Work to be completed :: The answer must consist only of the lines from the line with "Zr -1.798 0 12.664" to the line with "O -3.596 3.642 19.856", both included, exactly as they stand below.

Data to process Block Start

Relaxed structures: Im-3m V(110) on P42/nmc ZrO2(100)

6 cells of V(110) on 2 of ZrO2(100), with [1-1-1] along [001]; the film is strained by +0.8% and −1.4% in the plane and +0.4% along its normal. The learned potential PET-MAD placed the film on the substrate, for up to three pairs of terminations. DFT then relaxed up to 6 Å on each side of the interface, with the rest of the substrate held and the rest of the film rigid, and the same atoms of each slab alone.

The interface (O44V36Zr22), relaxed in r2SCAN+rVV10:
102
Lattice="0 5.2012 0 -7.1917 0 0 0 0 44.8" pbc="T T F"
O -5.395 0.977 7.153
O -1.799 0.977 7.153
O -5.395 3.428 7.208
O -1.799 3.428 7.208
Zr -3.596 2.107 7.493
Zr 0 2.107 7.493
Zr -5.393 4.759 8.758
Zr -1.797 4.759 8.758
O -7.19 0.749 9.012
O -3.594 0.749 9.012
O -3.597 3.389 9.045
O -0.001 3.389 9.045
O -5.396 4.185 10.822
O -1.8 4.185 10.822
O -5.393 1.598 10.976
O -1.797 1.598 10.976
Zr -7.189 2.546 10.979
Zr -3.593 2.546 10.979
Zr -5.394 0 12.664
Zr -1.798 0 12.664
O -3.596 1.041 12.664
O 0 1.041 12.664
O -3.596 3.642 12.664
O 0 3.642 12.664
O -5.394 1.559 14.462
O -1.798 1.559 14.462
Zr -3.596 2.601 14.462
Zr 0 2.601 14.462
O -5.394 4.16 14.462
O -1.798 4.16 14.462
Zr -5.394 0 16.26
Zr -1.798 0 16.26
O -3.596 1.041 16.26
O 0 1.041 16.26
O -3.596 3.642 16.26
O 0 3.642 16.26
O -5.394 1.559 18.058
O -1.798 1.559 18.058
Zr -3.596 2.601 18.058
Zr 0 2.601 18.058
O -5.394 4.16 18.058
O -1.798 4.16 18.058
Zr -5.394 0 19.856
Zr -1.798 0 19.856
O -3.596 1.041 19.856
O 0 1.041 19.856
O -3.596 3.642 19.856
O 0 3.642 19.856
O -1.809 1.556 21.595
Zr -3.584 2.577 21.614
O -5.454 4.201 21.642
O -5.385 1.565 21.73
Zr -7.18 2.625 21.661
O -1.741 4.137 21.671
O -3.671 3.759 23.317
O -0.083 1.002 23.4
Zr -5.415 0.01 23.521
O -3.558 1.078 23.489
O -7.064 3.682 23.499
Zr -1.842 5.088 23.479
Zr -0.381 2.393 25.064
Zr -3.64 2.616 25.054
O -5.54 1.789 25.226
O -1.834 4.001 25.349
O -4.759 4.479 25.55
O -2.204 1.337 25.968
V -5.63 0.559 26.954
V -5.604 3.146 26.998
V -3.145 4.87 26.979
V -0.787 4.003 27.279
V -0.825 1.339 27.464
V -3.218 2.17 27.63
V -4.364 4.031 29.197
V -6.717 2.287 29.33
V -6.695 4.846 29.286
V -1.925 0.493 29.389
V -4.4 1.364 29.357
V -1.907 3.15 29.396
V -5.482 0.535 31.361
V -5.516 3.153 31.373
V -0.714 4.012 31.449
V -3.111 4.868 31.445
V -0.684 1.415 31.461
V -3.108 2.271 31.471
V -1.898 0.545 33.505
V -4.295 1.412 33.505
V -6.692 2.279 33.505
V -1.898 3.146 33.505
V -4.295 4.013 33.505
V -6.692 4.88 33.505
V -5.497 0.54 35.645
V -0.702 1.407 35.645
V -3.099 2.273 35.645
V -5.497 3.14 35.645
V -0.702 4.007 35.645
V -3.099 4.874 35.645
V -1.901 0.534 37.622
V -4.298 1.401 37.622
V -6.696 2.268 37.622
V -1.901 3.134 37.622
V -4.298 4.001 37.622
V -6.696 4.868 37.622

The strained slab of Im-3m V(110) alone (V36), relaxed in r2SCAN+rVV10:
36
Lattice="0 5.2012 0 -7.1917 0 0 0 0 24" pbc="T T F"
V -5.551 0.594 6.864
V -0.756 1.461 6.864
V -3.154 2.328 6.864
V -5.551 3.195 6.864
V -0.756 4.062 6.864
V -3.154 4.929 6.864
V -1.955 0.594 8.855
V -4.353 1.461 8.855
V -6.75 2.328 8.855
V -1.955 3.195 8.855
V -4.353 4.061 8.855
V -6.75 4.928 8.855
V -5.551 0.594 10.947
V -0.756 1.461 10.947
V -3.153 2.328 10.947
V -5.551 3.195 10.947
V -0.756 4.062 10.947
V -3.153 4.929 10.947
V -1.956 0.595 13.046
V -4.353 1.462 13.046
V -6.75 2.329 13.046
V -1.956 3.196 13.046
V -4.353 4.063 13.046
V -6.75 4.929 13.046
V -5.555 0.589 15.185
V -0.76 1.456 15.185
V -3.157 2.323 15.185
V -5.555 3.19 15.185
V -0.76 4.057 15.185
V -3.157 4.924 15.185
V -1.959 0.583 17.163
V -4.356 1.45 17.163
V -6.754 2.317 17.163
V -1.959 3.184 17.163
V -4.356 4.051 17.163
V -6.754 4.918 17.163

Relaxed crystal structures

Y3Si4 (Cmcm), relaxed in r2SCAN:
{"group": "Cmcm", "cell": {"a": 3.995, "b": 10.528, "c": 13.698}, "sites": [["Y", "4c", 0, 0.024, 0.25], ["Y", "8f", 0, 0.3184, 0.0983], ["Si", "4a", 0, 0, 0], ["Si", "4c", 0, 0.7443, 0.25], ["Si", "8f", 0, 0.3938, 0.6068]]}

Y3Si2 (P4/mbm), relaxed in r2SCAN:
{"group": "P4/mbm", "cell": {"a": 7.503, "c": 4.238}, "sites": [["Y", "2a", 0, 0, 0], ["Y", "4h", 0.175, 0.675, 0.5], ["Si", "4g", 0.3835, 0.8835, 0]]}

Y5Si3 (I4/mcm), relaxed in PBEsol:
{"group": "I4/mcm", "cell": {"a": 7.452, "c": 13.454}, "sites": [["Y", "4c", 0, 0, 0], ["Y", "16l", 0.1731, 0.6731, 0.145], ["Si", "4a", 0, 0, 0.25], ["Si", "8h", 0.3778, 0.8778, 0]]}

Y8Si5 (I4/mcm), relaxed in r2SCAN:
{"group": "I4/mcm", "cell": {"a": 7.524, "c": 22.194}, "sites": [["Y", "8h", 0.1738, 0.6738, 0], ["Y", "8f", 0, 0, 0.0922], ["Y", "16l", 0.1732, 0.6732, 0.1833], ["Si", "4a", 0, 0, 0.25], ["Si", "16l", 0.3794, 0.8794, 0.0953]]}

Y3Si2 (Cmmm), relaxed in r2SCAN:
{"group": "Cmmm", "cell": {"a": 3.83, "b": 15.138, "c": 4.241}, "sites": [["Y", "2a", 0, 0, 0], ["Y", "4j", 0, 0.3509, 0.5], ["Si", "4i", 0, 0.1984, 0]]}

Relaxed structures: Ge3Si

In Ge3Si, every Si atom was replaced by C or Sn. Each began in the structure of Ge3Si, and the atoms and the lattice relaxed within its symmetry.

Ge3Si (R3m), relaxed in r2SCAN (our DFT code):
{"group": "R3m", "cell": {"a": 3.966, "c": 19.428}, "sites": [["Ge", "3a", 0, 0, 0], ["Ge", "3a", 0, 0, 0.1265], ["Ge", "3a", 0, 0, 0.6235], ["Si", "3a", 0, 0, 0.5]]}

Ge3Si (R3m), relaxed in LDA (CP2K):
{"group": "R3m", "cell": {"a": 3.914, "c": 19.171}, "sites": [["Ge", "3a", 0, 0, 0.1263], ["Ge", "3a", 0, 0, 0.6237], ["Ge", "3a", 0, 0, 0], ["Si", "3a", 0, 0, 0.5]]}

Ge3C (R3m), relaxed in r2SCAN (our DFT code):
{"group": "R3m", "cell": {"a": 3.627, "c": 18.126}, "sites": [["C", "3a", 0, 0, 0.4983], ["Ge", "3a", 0, 0, 0.3884], ["Ge", "3a", 0, 0, 0.8644], ["Ge", "3a", 0, 0, 0.999]]}

Ge3Sn (R3m), relaxed in r2SCAN (our DFT code):
{"group": "R3m", "cell": {"a": 4.18, "c": 20.511}, "sites": [["Ge", "3a", 0, 0, 0.0003], ["Ge", "3a", 0, 0, 0.1201], ["Ge", "3a", 0, 0, 0.6295], ["Sn", "3a", 0, 0, 0.5001]]}

Ge3Sn (R3m), relaxed in LDA (CP2K):
{"group": "R3m", "cell": {"a": 4.111, "c": 20.158}, "sites": [["Ge", "3a", 0, 0, 0.0003], ["Ge", "3a", 0, 0, 0.1203], ["Ge", "3a", 0, 0, 0.6294], ["Sn", "3a", 0, 0, 0.5001]]}
Relaxed structures: CeCuBi

Films of CeCuBi with (110) faces were cut to different thicknesses. Each has the bulk's composition, and bare surfaces. The in-plane lattice was held at the bulk's, and all atoms relaxed.

The (110) surface of CeCuBi (F-43m), 4.8 Å film, spin-polarized, relaxed in PBE (GPAW) (doubtful):
6
Lattice="6.759 0 0 0 4.7794 0 0 0 15.3894" pbc="T T F"
Cu 4.985 0 6.218
Bi 3.412 2.39 6.384
Ce 0.051 2.39 6.742
Ce 3.431 0 8.647
Bi 0.033 0 9.006
Cu 1.606 2.39 9.171
Relaxed point defects in Sm3V2Al3O12 (Ia-3d)

Each is one defect in a periodic cell, named by the atoms that it adds and removes. Nearby atoms may have rearranged, and its site needn't be the most stable one. Unless it was free, the lattice is the bulk crystal's, which may come from another functional.

One Al vacancy (Al11O48Sm12V8, net moment 13 μB), relaxed in r2SCAN:
79
Lattice="6.1666 6.1673 6.1673 6.1683 6.1683 -6.1699 12.3333 24.6728 -0.0036" pbc="T T T"
V 6.17 6.177 -6.163
O 5.769 6.859 -4.248
O 11.937 17.861 -4.242
O 8.879 13.57 -3.729
O 15.038 23.488 -3.734
O 13.518 20.926 -3.494
O 17.268 27.134 -3.49
Al 7.738 12.371 -3.084
V 9.264 15.437 -3.068
Al 10.803 18.522 -3.05
Sm 13.88 18.507 -3.073
Sm 20.034 30.848 -3.085
O 7.429 8.629 -2.669
O 11.179 14.756 -2.667
O 8.858 11.161 -2.453
O 15.024 25.895 -2.446
O 18.047 30.188 -1.872
O 11.94 19.153 -1.831
Sm 12.344 21.607 -1.562
Sm 18.507 27.779 -1.551
Al 6.209 9.26 -1.533
Al 12.355 15.412 -1.522
O 8.638 15.047 -1.198
O 14.801 22.008 -1.209
O 16.038 28.169 -1.223
O 20.171 31.098 -0.699
O 10.469 12.734 -0.621
O 14.204 18.117 -0.6
O 16.645 24.279 -0.627
O 5.549 8.051 -0.401
O 6.83 10.463 -0.39
O 12.997 14.212 -0.381
O 11.724 16.623 -0.402
Al 3.098 4.639 0.007
Sm 9.265 10.71 0.006
V 6.192 12.345 0.007
Al 9.264 13.89 0.005
Sm 9.265 17.065 0.006
V 12.281 18.52 0.049
Sm 15.432 20.056 0.004
Al 15.432 23.143 0.004
Sm 15.431 26.23 0.003
V 18.583 30.858 -0.042
O 12.981 20.388 0.412
O 11.698 22.799 0.4
O 17.867 26.549 0.389
O 19.139 28.961 0.41
O 4.327 5.782 0.61
O 8.059 12.734 0.632
O 14.218 24.279 0.635
O 10.69 18.76 0.709
O 2.491 3.496 1.233
O 9.89 15.048 1.208
O 16.062 22.008 1.217
O 8.555 9.024 1.431
Al 12.319 21.596 1.543
Al 18.509 27.749 1.53
Sm 6.184 9.271 1.573
Sm 12.356 15.443 1.558
O 6.59 6.815 1.84
O 12.817 17.849 1.879
O 9.672 11.161 2.465
O 15.838 25.895 2.453
O 17.304 28.438 2.615
O 13.511 22.257 2.677
V 9.221 9.263 3.026
Sm 4.649 6.17 3.084
Al 10.791 12.37 3.096
V 9.264 15.437 3.078
Sm 10.828 18.512 3.089
Al 20.06 30.857 3.057
V 15.474 27.768 3.152
O 11.184 16.088 3.5
O 7.391 9.934 3.563
O 9.65 13.57 3.74
O 15.824 23.488 3.742
O 18.925 30.196 4.248
O 12.76 19.195 4.259
O 16.139 27.529 4.747
Relaxed structures: MgCdF4

Films of MgCdF4 with (100) faces were cut to different thicknesses. Each has the bulk's composition, and bare surfaces. Indices refer to the conventional cell of the ordered crystal (Cmmm). On the tetragonal axes of the simpler crystal in which Mg and Cd aren't told apart, (100) is of the type {110}. The in-plane lattice was held at the bulk's, and all atoms relaxed.

The (100) surface of MgCdF4 (Cmmm), 3.5 Å film, relaxed in PBEsol (VASP):
6
Lattice="6.9687 0 0 0 3.2411 0 0 0 16.0309" pbc="T T F"
F 3.484 1.621 6.577
F 1.148 0 8.015
Cd 3.484 0 8.015
F 5.821 0 8.015
Mg 0 1.621 8.015
F 3.484 1.621 9.454

The (100) surface of MgCdF4 (Cmmm), 7.0 Å film, relaxed in PBEsol (VASP):
12
Lattice="6.9687 0 0 0 3.2411 0 0 0 19.5125" pbc="T T F"
F 3.484 1.621 6.329
Cd 3.484 0 7.694
F 1.198 0 8.007
F 5.77 0 8.007
Mg 0 1.621 8.295
F 3.484 1.621 9.311
F 0 1.621 10.202
Mg 3.484 1.621 11.217
F 2.286 0 11.505
F 4.683 0 11.505
Cd 0 0 11.819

Data to process Block End

Written answer ::
Zr -1.798 0 12.664
O -3.596 1.041 12.664
O 0 1.041 12.664
O -3.596 3.642 12.664
O 0 3.642 12.664
O -5.394 1.559 14.462
O -1.798 1.559 14.462
Zr -3.596 2.601 14.462
Zr 0 2.601 14.462
O -5.394 4.16 14.462
O -1.798 4.16 14.462
Zr -5.394 0 16.26
Zr -1.798 0 16.26
O -3.596 1.041 16.26
O 0 1.041 16.26
O -3.596 3.642 16.26
O 0 3.642 16.26
O -5.394 1.559 18.058
O -1.798 1.559 18.058
Zr -3.596 2.601 18.058
Zr 0 2.601 18.058
O -5.394 4.16 18.058
O -1.798 4.16 18.058
Zr -5.394 0 19.856
Zr -1.798 0 19.856
O -3.596 1.041 19.856
O 0 1.041 19.856
O -3.596 3.642 19.856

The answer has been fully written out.